Stewart, a former foreign and international aid minister, stood unsuccessfully against Boris Johnson for the Tory leadership in 2019. Later that year he was stripped of the party whip for trying to block a “no deal” Brexit.

Rory Stewart, the former Tory minister, said he would be interested in joining a Labour government: ‘I am definitely jealous of friends who are ministers’ © AFP

To serve under Labour, Stewart would first have to be given a seat in the upper house, but the popularity of his podcast with Campbell — their live show at the Albert Hall quickly sold out — suggests he might be a tempting target for Starmer.

A Tory official was dismissive, describing Stewart’s 2019 leadership bid as “a patchwork of woolly ideas totally devoid of detail which is exactly what the modern Labour party is offering, alongside tax increases and further borrowing”.

Meanwhile, Sunak ends the year with his personal popularity falling to new lows and trying to hold together two warring wings of his party, often failing to satisfy neither.

His legislation to revive his Rwanda migration policy, which passed its first Commons vote this week with a majority of 44, has been criticised by moderate One Nation Tory MPs for being too tough.

But his party’s rightwingers believe it does not go far enough.

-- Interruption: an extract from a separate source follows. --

{"compound": "C₁₃H₁₈O₆", "space_group": "C2", "method": "r2SCAN + spin-orbit coupling", "VB spin splitting [meV]": 0.00, "SOC-induced conduction-band spin splitting [meV]": 0.00}
{"compound": "Al₂SiTe₆", "space_group": "C2/c", "method": "r2SCAN + spin-orbit coupling", "VB spin splitting [meV]": 0.00, "k-linear spin-splitting coefficient of the valence band [eV Å]": 0.00, "SOC-induced conduction-band spin splitting [meV]": 0.00, "conduction-band spin-splitting coefficient α [eV Å]": 0.00}
{"compound": "C₁₄H₁₆Cl₂N₄O₄", "space_group": "C2/c", "method": "r2SCAN + spin-orbit coupling", "VB spin splitting [meV]": 0.00, "k-linear spin-splitting coefficient of the valence band [eV Å]": 0.00, "SOC-induced conduction-band spin splitting [meV]": 0.00, "conduction-band spin-splitting coefficient α [eV Å]": 0.00}
{"compound": "C₄H₂N₂O₂STl₂", "space_group": "P2₁/c", "method": "r2SCAN + spin-orbit coupling", "VB spin splitting [meV]": 0.00, "k-linear spin-splitting coefficient of the valence band [eV Å]": 0.00, "SOC-induced conduction-band spin splitting [meV]": 0.00, "conduction-band spin-splitting coefficient α [eV Å]": 0.00}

Some want Britain to pull out of the European Convention on Human Rights and are pushing Sunak to go further in the new year when the Safety of Rwanda bill returns to the Commons.

One former Tory minister said some rightwing Conservative MPs were preparing for a fight to control the party after “what they think will be an inevitable defeat at the next election”, adding: “They are scrapping over the bones of the party.”

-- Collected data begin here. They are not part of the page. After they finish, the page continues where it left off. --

At the mBEEF level, MnIr$_2$Al$_3$(110) in P4/mmm (8.3 Å film) (remark: doubtful: it includes the strain energy of another functional's geometry) shows a surface energy of 2.1 J/m2.

According to r2SCAN meta-GGA, the (100) surface of Sr4SbBr5 in C2/m (9.2 Å film) has a surface energy of 0.2 J/m2.

According to r2SCAN meta-GGA, RuIr$_4$(100) in I4/m (12.1 Å film) has a surface energy of 3.5 J/m2.

According to GAM, V$_3$Cu$_2$(001) in I4/mmm (20.6 Å film) (remark: doubtful: it includes the strain energy of another functional's geometry) has a surface energy of 1.9 J/m2.

At the DFT-LDA level, YScCSe(11-20) in R3m (7.1 Å film) (remark: doubtful: it includes the strain energy of another functional's geometry) shows a surface energy of 1.5 J/m2.

According to HSE06 hybrid DFT, the (110) surface of La3AuZn2 in P4/mmm (10.5 Å film) (remark: doubtful: it includes the strain energy of another functional's geometry) has a surface energy of 0.8 J/m2.

At the DFT (PBEsol) level, RbKNaSb(10-10) in P-3m1 (9.7 Å film) shows a surface energy of 0.4 J/m2.

At the HSE06 hybrid DFT level, Nb$_5$IrRh$_4$(110) in P4/mmm (6.0 Å film) (remark: doubtful: it includes the strain energy of another functional's geometry) shows a surface energy of 2.7 J/m2.

According to vdW-DF2, Pd$_5$Ni(10-10) in R32 (8.1 Å film) (remark: doubtful: it includes the strain energy of another functional's geometry) has a surface energy of 1.2 J/m2.

According to PET-OMat-S (machine-learned potential), NaDySe$_2$(11-20) in R-3m (4.1 Å film) has a surface energy of 0.5 J/m2.

According to HSE06 hybrid DFT, the (311) surface of Mg2Si in Fm-3m (22.9 Å film) (remark: doubtful: it includes the strain energy of another functional's geometry) has a surface energy of 1.2 J/m2.

According to r2SCAN meta-GGA, inverse trirutile Cr$_2$WO$_6$(100) (6.8 Å film) (remark: not the ground state) has a surface energy of 1.5 J/m2.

Sunak will on Saturday travel to Rome to attend a political festival organised by Italian prime minister Giorgia Meloni’s rightwing Brothers of Italy party, but some of his own MPs believe he is not rightwing enough. Last year former minister Jacob Rees-Mogg called Sunak “a socialist”.

However, the prime minister believes he can still turn things around next year, including by pushing his Rwanda bill through parliament and — he hopes — getting some migrants on a plane to Kigali in the spring.

A tax-cutting Budget is planned in March and Sunak’s supporters say the effects of lower inflation and falling taxes will start to feed through to household budgets. The preference in senior Tory circles is for an autumn 2024 election.

The potential pitfalls are clear, including continuing Tory ill-discipline. The party HQ is also braced for two by-elections early next year — in Blackpool South and Wellingborough — arising from allegations of misconduct against sitting MPs. 

Concerns are rising in Tory circles over the rightwing party Reform UK making strides in Wellingborough, where Ukip came second with almost 20 per cent of the vote in 2015.

The incumbent Tory MP, Peter Bone, is facing a six-week suspension from the Commons for bullying and indecent exposure and the results of a recall petition are expected next week. Bone denies the findings by parliament’s watchdog.

Nevertheless, Sunak was said to have been in “chipper” mood this week when he hosted Christmas drinks for his MPs, even posing for a photograph between rightwing MP Jonathan Gullis and left-leaning Sir Bob Neill, two of the protagonists in the Rwanda row.

Some Tory strategists insist a “hung parliament is really underpriced” in the election and Sunak could hold on to power even if the Tories fall short of a majority. Few senior Conservatives now believe the prime minister can win outright.

Starmer, meanwhile, hosted drinks this week for lobby journalists and in a sign of the party’s increasing proximity to power so many reporters attended that some drinks rapidly ran out.

One Starmer aide said: “We genuinely thought the poll lead would have narrowed by now. It’s astonishing how little traction Sunak is getting. We’re having to remind people all the time not to start measuring the curtains.”

The Labour leader claimed that even the Tory press was warming to him. “In 2017 the Daily Mail described me as ‘weak and floundering’,” he said. “This year there was a notable thawing when they described me as merely ‘floundering’.”

Starmer’s office was approached for comment.